Task description - The lines wanted run from the first one below through the one with "r²SCAN predicts that neutral". Return them exactly.

# # # #

DFT results

LDA+U predicts that CuInSe2 (I-42m) has a single-crystal elastic constant C33 of 34.26 GPa, a single-crystal elastic constant C44 of 6.61 GPa and a Poisson's ratio (Voigt–Reuss–Hill average) of 0.322. As measured, CuInSe2 (I-42d) has a Poisson's ratio of 0.35 (polycrystal, 295 K, from pulse-echo speeds of sound).
r²SCAN predicts that neutral antisite tungsten on the tantalum sublattice in tantalum niobium tungsten carbide TaNb2WC3 (R3m) (28-atom cell, from the pure elements) has a ΔEf of 0.84 eV.
GGA-PBEsol predicts that a (100)-oriented surface of barium strontium iron oxide Ba2SrFeO6 (I4/m) (8.8 Å film) has an electron work function of 4.59 eV.
OFR2 gives ordered Sc0.625In0.375N (Fmm2) a calculated largest energy gap near the Fermi level of 1.555 eV and a calculated energy gap between occupied and unoccupied states of 1.555 eV.
HSE gives an oxygen dopant on a nitrogen site (site 4 of 5) in C2HfN5Zr6 (Imm2) (1 in 10) an electronic density of states near the Fermi level (within about 0.4 eV) of 0.226 states/eV per atom.
SOGGA predicts that a (11-20)-oriented surface of magnesium silver chloride MgAgCl3 (R-3) (13.0 Å film) has an electron affinity of 4.12 eV.
r²SCAN predicts that a (110)-oriented surface of magnesium copper oxide Mg4CuO5 (I4/mmm) (8.4 Å film) has an electron work function of 3.46 eV.
DFT-LDA gives the intermetallic Pt2NiCu9 (0001) surface (P-3m1) (6.3 Å film) (remark: doubtful) an electron work function of 5.41 eV.
SG4 predicts that neutral hydrogen in an interstitial position in intermetallic ZrPd5Ag2 (I4/mmm) (32-atom cell) has an electronic density of states near the Fermi level (within about 0.4 eV) of 0.366 states/eV per atom.
optB88-vdW gives NbS2Se2W (Cm) an electronic density of states near the Fermi level (within about 0.4 eV) of 0.433 states/eV per atom.
DFT-LDA predicts that a neutral Ga vacancy (site 3 of 4) in InGa4N5 (Cm) (30-atom cell) has a net μ_spin per cell of 3 Bohr magnetons and a highest spin magnetic moment among all atomic sites of 0.714 Bohr magnetons.
GGA-PBEsol gives a thin film exposing the (001) face of intermetallic TaRh2 (about 12 Å thick, with Co for the outermost Rh) an avg. NN distance rNN of 2.524 Å, a thickness excluding van der Waals radii of 10.46 Å and a separation between a replacement atom and the closest atom in the rest of the thin film of 2.324 Å.
r²SCAN predicts that a (001)-oriented surface of gold aluminum sulfide AuAlS2 (C2/c) (11.7 Å film) has a γ_surf of 0.36 J/m².
GGA-PBEsol gives a neutral Ru vacancy in Zr5RuSb3 (P63/mcm) (36-atom cell, from the pure elements) a ΔEf of 0.37 eV.
BLYP predicts that a rhenium dopant on a niobium site in wolframite InNbO4 (1 in 4) has a net μ_spin per cell of 2 Bohr magnetons and a highest spin magnetic moment among all atomic sites of 1.254 Bohr magnetons.
r2SCAN0 predicts that an arsenic dopant on a sulfur site (next to 2 Cd and 2 Zn) in ordered Cd0.25Zn0.75S (P-4m2) (12.5% As) (remark: doubtful) has a calculated largest energy gap near the Fermi level of 2.080 eV, a net μ_spin per cell of 0.333 Bohr magnetons and a highest spin magnetic moment among all atomic sites of 0.113 Bohr magnetons. Measurements on Cd0.25Zn0.75S (alloy, P63mc) find a band gap of 3.2 eV (film, optical absorption).
HSE predicts that the (001) surface of TiNb4 (C2/m) (8.3 Å film) has an electronic density of states near the Fermi level (within about 0.2 eV) of 0.983 states/eV per atom.
HSE predicts that Cr4Ni (Fmmm) (remark: doubtful: it includes the strain energy of another functional's geometry) has a formation energy of 0.94 eV atom⁻¹.
r²SCAN predicts that the (110) surface of Rh5Pt3 (P4/mmm) (5.7 Å film) has a calculated Eg of 0.00 eV.
PET-OMat-S (machine-learned potential) gives intermetallic Rh4CoNi4 (I4/mmm) a formation energy of 0.04 eV atom⁻¹.
GGA-PBEsol predicts that the intermetallic AgCu (001) surface (P2_1/m) (6.0 Å film) has a γ_surf of 1.35 J/m².
SevenNet-0 (machine-learned potential) predicts that a neutral aluminum monovacancy (site 3 of 6) in intermetallic Ti4NiAgAl6 (Imm2) (24-atom cell, from the pure elements) (remark: doubtful: it relaxed to a cell whose proportions differ from the given one's by over 8%) has a ΔEf of 1.64 eV.
DD-RSH-CAM predicts that a neutral O vacancy (site 5 of 6) in Rb3VCO8 (Cm) (26-atom cell) has a calculated largest energy gap near the Fermi level of 7.432 eV and a calculated energy gap between occupied and unoccupied states of 7.432 eV.
r2SCAN+D3(BJ) gives a neutral Cl vacancy in ZrCl2I2 (P2/c) (30-atom cell, from the pure elements) a ΔEf of 4.01 eV.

# # # #

Solution for this exercise -
DFT results

LDA+U predicts that CuInSe2 (I-42m) has a single-crystal elastic constant C33 of 34.26 GPa, a single-crystal elastic constant C44 of 6.61 GPa and a Poisson's ratio (Voigt–Reuss–Hill average) of 0.322. As measured, CuInSe2 (I-42d) has a Poisson's ratio of 0.35 (polycrystal, 295 K, from pulse-echo speeds of sound).
r²SCAN predicts that neutral antisite tungsten on the tantalum sublattice in tantalum niobium tungsten carbide TaNb2WC3 (R3m) (28-atom cell, from the pure elements) has a ΔEf of 0.84 eV.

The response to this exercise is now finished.